If not, any thoughts on how one would go about implementing this using DeepSpeech’s streaming functionality? I previously tried implementing such a buffer myself and sending the audio stream along to DeepSpeech for inference. But since the model had to decode the entire audio segment every time, the performance was sub-realtime if I increased the buffer size beyond a certain point.

lissyx · December 18, 2019, 3:51pm

It’s not getting bigger and bigger, it’s getting your sentence for the whole stream. If your whole stream grows, the sentence does grow as well.

You mean, a way to enforce a ring-buffer ? We don’t have that. It should likely be done on your side, at least for now.

I’m not sure I get your point. If you pass 10 secs of audio, it should take < 10 secs to decode, depending on your hardware of course.

What was that point that would impact performances, and how much ? What’s your hardware ?

I’m curious to get the rationale / use-case for that.

bilal.iqbal · December 20, 2019, 11:07am

My System’s Core Specs:
Core i7-6800k (6 cores, 12 threads)
16gigs of RAM
Nvidia GTX1070

I carried out some tests on continuous streaming without closing the stream.

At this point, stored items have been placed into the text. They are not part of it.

Relaxed structures: Pm-3m Sr3BiN(110) on R-3c Al2O3(01-12)

2 cells of Sr3BiN(110) on 3 of Al2O3(01-12), with [001] along [01-1-1]; the film is strained by −1.8% and −3.3% in the plane and +1.4% along its normal. The learned potential PET-MAD placed the film on the substrate, for up to three pairs of terminations. DFT then relaxed up to 6 Å on each side of the interface, with the rest of the substrate held and the rest of the film rigid, and the same atoms of each slab alone.

The interface (60 Al, 12 Bi, 12 N, 90 O and 36 Sr atoms), relaxed in r2SCAN+rVV10:
210
Lattice="0 5.1145 0 -14.2472 0 0 0 0 53.76" pbc="T T F"
O -11.106 1.017 7.125
O -6.357 1.017 7.125
O -1.608 1.017 7.125
O -10.264 3.575 7.127
O -5.515 3.575 7.127
O -0.766 3.575 7.127
Al -9.633 0.123 7.534
Al -4.884 0.123 7.534
Al -0.135 0.123 7.534
Al -11.737 2.68 7.534
Al -6.988 2.68 7.534
Al -2.239 2.68 7.534
O -13.317 1.597 8.04
O -8.568 1.597 8.04
O -3.819 1.597 8.04
O -12.803 4.154 8.04
O -8.053 4.154 8.04
O -3.304 4.154 8.04
Al -11.89 0.474 8.815
Al -7.141 0.474 8.815
Al -2.392 0.474 8.815
Al -14.229 3.032 8.816
Al -9.48 3.032 8.816
Al -4.731 3.032 8.816
O -11.137 2.291 9.265
O -6.388 2.291 9.265
O -1.639 2.291 9.265
O -10.233 4.849 9.265
O -5.484 4.849 9.265
O -0.735 4.849 9.265
O -12.609 0.562 10.541
O -7.86 0.562 10.541
O -3.111 0.562 10.541
O -13.511 3.118 10.542
O -8.762 3.118 10.542
O -4.013 3.118 10.542
Al -11.872 2.348 10.927
Al -7.122 2.348 10.927
Al -2.373 2.348 10.927
Al -9.499 4.905 10.928
Al -4.75 4.905 10.928
Al -0.001 4.905 10.928
O -10.418 1.233 11.635
O -5.669 1.233 11.635
O -0.92 1.233 11.635
O -10.953 3.791 11.635
O -6.203 3.791 11.635
O -1.454 3.791 11.635
Al -11.873 0.119 12.343
Al -7.124 0.119 12.343
Al -2.374 0.119 12.343
Al -9.498 2.676 12.343
Al -4.749 2.676 12.343
Al 0 2.676 12.343
O -12.6 1.909 12.698
O -7.851 1.909 12.698
O -3.102 1.909 12.698
O -13.52 4.466 12.698
O -8.771 4.466 12.698
O -4.022 4.466 12.698
O -11.145 0.206 14.044
O -6.396 0.206 14.044
O -1.647 0.206 14.044
O -10.225 2.763 14.044
O -5.476 2.763 14.044
O -0.727 2.763 14.044
Al -11.873 1.996 14.399
Al -7.124 1.996 14.399
Al -2.374 1.996 14.399
Al -9.498 4.553 14.399
Al -4.749 4.553 14.399
Al 0 4.553 14.399
O -13.327 0.881 15.107
O -8.578 0.881 15.107
O -3.829 0.881 15.107
O -12.793 3.438 15.107
O -8.044 3.438 15.107
O -3.295 3.438 15.107
Al -9.498 2.323 15.815
Al -4.749 2.323 15.815
Al 0 2.323 15.815
Al -11.873 4.881 15.815
Al -7.124 4.881 15.815
Al -2.374 4.881 15.815
O -11.145 1.556 16.17
O -6.396 1.556 16.17
O -1.647 1.556 16.17
O -10.225 4.114 16.17
O -5.476 4.114 16.17
O -0.727 4.114 16.17
O -13.52 2.411 17.516
O -8.771 2.411 17.516
O -4.022 2.411 17.516
O -12.6 4.968 17.516
O -7.851 4.968 17.516
O -3.102 4.968 17.516
Al -11.873 1.643 17.871
Al -7.124 1.643 17.871
Al -2.374 1.643 17.871
Al -9.498 4.201 17.871
Al -4.749 4.201 17.871
Al 0 4.201 17.871
O -10.418 0.533 18.561
O -5.668 0.518 18.558
O -0.919 0.525 18.613
O -10.953 3.096 18.554
O -6.195 3.081 18.551
O -1.457 3.099 18.577
Al -4.736 1.94 19.245
Al -14.238 1.975 19.311
Al -9.525 1.976 19.302
Al -11.841 4.548 19.287
Al -7.141 4.511 19.252
Al -2.353 4.535 19.328
O -13.478 3.767 19.63
O -12.605 1.203 19.686
O -7.878 1.185 19.662
O -3.08 1.18 19.699
O -8.754 3.746 19.672
O -3.996 3.74 19.653
O -5.542 2.008 20.875
O -10.246 2.086 20.948
O -6.394 4.548 20.907
O -0.725 2.186 20.974
O -11.092 4.636 20.96
O -1.589 4.62 21.119
Al -14.11 3.78 21.322
Al -4.77 3.798 21.303
Al -11.841 1.332 21.409
Al -7.269 1.262 21.384
Al -2.199 1.343 21.409
Al -9.498 3.752 21.417
O -3.884 0.094 22.093
O -3.334 2.675 22.076
O -13.305 0.023 22.217
O -8.546 0.086 22.22
O -8.054 2.69 22.224
O -12.751 2.756 22.173
Al -4.848 1.575 22.474
Al -11.77 4.221 22.628
Al -7.007 4.157 22.587
Al -2.463 4.253 22.737
O -6.299 0.692 23.019
O -5.543 3.211 23.06
O -11.149 0.784 23.18
O -10.297 3.376 23.155
O -1.853 0.816 23.283
Al -9.566 1.69 23.358
O -1.708 3.425 24.071
Sr -13.325 1.491 24.207
Al -2.116 1.843 24.652
Sr -6.579 1.831 25.038
N -8.952 1.664 25.11
Sr -9.534 4.27 25.286
N -1.692 1.617 26.347
Sr -1.663 4.247 26.386
Bi -12.537 4.174 26.568
Bi -5.269 4.339 26.725
Sr -10.656 1.666 28.057
Sr -3.532 1.721 28.161
Sr -14.149 1.659 28.254
Sr -7.024 1.71 28.465
N -12.288 1.673 29.991
N -5.255 1.71 30.11
Sr -12.294 4.232 30.061
Bi -1.645 4.241 30.131
Bi -8.792 4.253 30.109
Sr -5.16 4.264 30.156
Sr -14.107 1.691 31.956
Sr -10.545 1.691 31.956
Sr -6.983 1.691 31.956
Sr -3.421 1.691 31.956
N -8.764 1.691 33.823
N -1.641 1.691 33.823
Bi -12.326 4.248 33.823
Sr -8.764 4.248 33.823
Bi -5.202 4.248 33.823
Sr -1.641 4.248 33.823
Sr -14.107 1.691 35.69
Sr -10.545 1.691 35.69
Sr -6.983 1.691 35.69
Sr -3.421 1.691 35.69
N -12.326 1.691 37.557
N -5.202 1.691 37.557
Sr -12.326 4.248 37.557
Bi -8.764 4.248 37.557
Sr -5.202 4.248 37.557
Bi -1.641 4.248 37.557
Sr -14.107 1.691 39.424
Sr -10.545 1.691 39.424
Sr -6.983 1.691 39.424
Sr -3.421 1.691 39.424
N -8.764 1.691 41.291
N -1.641 1.691 41.291
Bi -12.326 4.248 41.291
Sr -8.764 4.248 41.291
Bi -5.202 4.248 41.291
Sr -1.641 4.248 41.291
Sr -10.668 1.69 43.015
Sr -3.544 1.69 43.015
Sr -14.188 1.692 43.299
Sr -7.065 1.692 43.299
Bi -8.868 4.251 44.852
Bi -1.745 4.251 44.852
N -12.122 1.689 45.067
N -4.999 1.689 45.067
Sr -12.569 4.25 45.208
Sr -5.446 4.25 45.208
Sr -10.241 1.694 46.446
Sr -3.117 1.694 46.446

The strained slab of Pm-3m Sr3BiN(110) alone (12 Bi, 12 N and 36 Sr atoms), relaxed in r2SCAN+rVV10:
60
Lattice="0 5.1145 0 -14.2472 0 0 0 0 34.56" pbc="T T F"
Sr -13.228 1.788 6.524
Sr -6.102 1.789 6.525
Sr -8.453 4.345 7.819
Sr -1.329 4.345 7.821
N -7.998 1.788 7.918
N -0.874 1.788 7.92
Bi -11.908 4.345 8.125
Bi -4.784 4.346 8.127
Sr -10.107 1.788 9.686
Sr -2.983 1.788 9.687
Sr -13.698 1.787 9.967
Sr -6.575 1.788 9.967
N -11.773 1.787 11.673
N -4.649 1.787 11.673
Sr -11.774 4.345 11.69
Bi -8.274 4.345 11.688
Sr -4.651 4.345 11.69
Bi -1.151 4.344 11.688
Sr -13.566 1.787 13.538
Sr -10.004 1.787 13.538
Sr -6.443 1.787 13.538
Sr -2.881 1.787 13.538
N -8.223 1.787 15.405
N -1.1 1.787 15.405
Bi -11.785 4.344 15.405
Sr -8.223 4.344 15.405
Bi -4.662 4.344 15.405
Sr -1.1 4.344 15.405
Sr -13.566 1.787 17.272
Sr -10.004 1.787 17.272
Sr -6.443 1.787 17.272
Sr -2.881 1.787 17.272
N -11.785 1.787 19.139
N -4.662 1.787 19.139
Sr -11.785 4.344 19.139
Bi -8.223 4.344 19.139
Sr -4.662 4.344 19.139
Bi -1.1 4.344 19.139
Sr -13.566 1.787 21.006
Sr -10.004 1.787 21.006
Sr -6.443 1.787 21.006
Sr -2.881 1.787 21.006
N -8.223 1.787 22.872
N -1.1 1.787 22.872
Bi -11.785 4.344 22.872
Sr -8.223 4.344 22.872
Bi -4.662 4.344 22.872
Sr -1.1 4.344 22.872
Sr -10.127 1.786 24.596
Sr -3.004 1.786 24.596
Sr -13.648 1.787 24.88
Sr -6.524 1.787 24.88
Bi -8.328 4.346 26.433
Bi -1.204 4.346 26.433
N -11.582 1.785 26.648
N -4.458 1.785 26.648
Sr -12.028 4.346 26.789
Sr -4.905 4.346 26.789
Sr -9.7 1.79 28.028
Sr -2.577 1.79 28.028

Each audio file was divided into chunks of 20ms and the chunks were then run through a loop for speech and VAD detection. The results below are for DeepSpeech GPU decoding, as it was faster:

The first two files use a custom LM generated using KenLM. Since the new LM is much smaller, the inference performance is faster. File 2 below is File 1 concatenated four times. Both File 1 and File 2 are relatively clean, recorded directly into mic in a quiet environment.

File 1
Original Audio: 1:49 (109 seconds)

Processed In:
50.66 seconds (Continuous streaming with inference being printed out)
50.88 seconds (Continuous streaming, with last 30 characters of stream printed out)
44.37 seconds (3 second stream batches and additional VAD to close streams)

File 2
Original Audio: 9:09 minutes (549 seconds)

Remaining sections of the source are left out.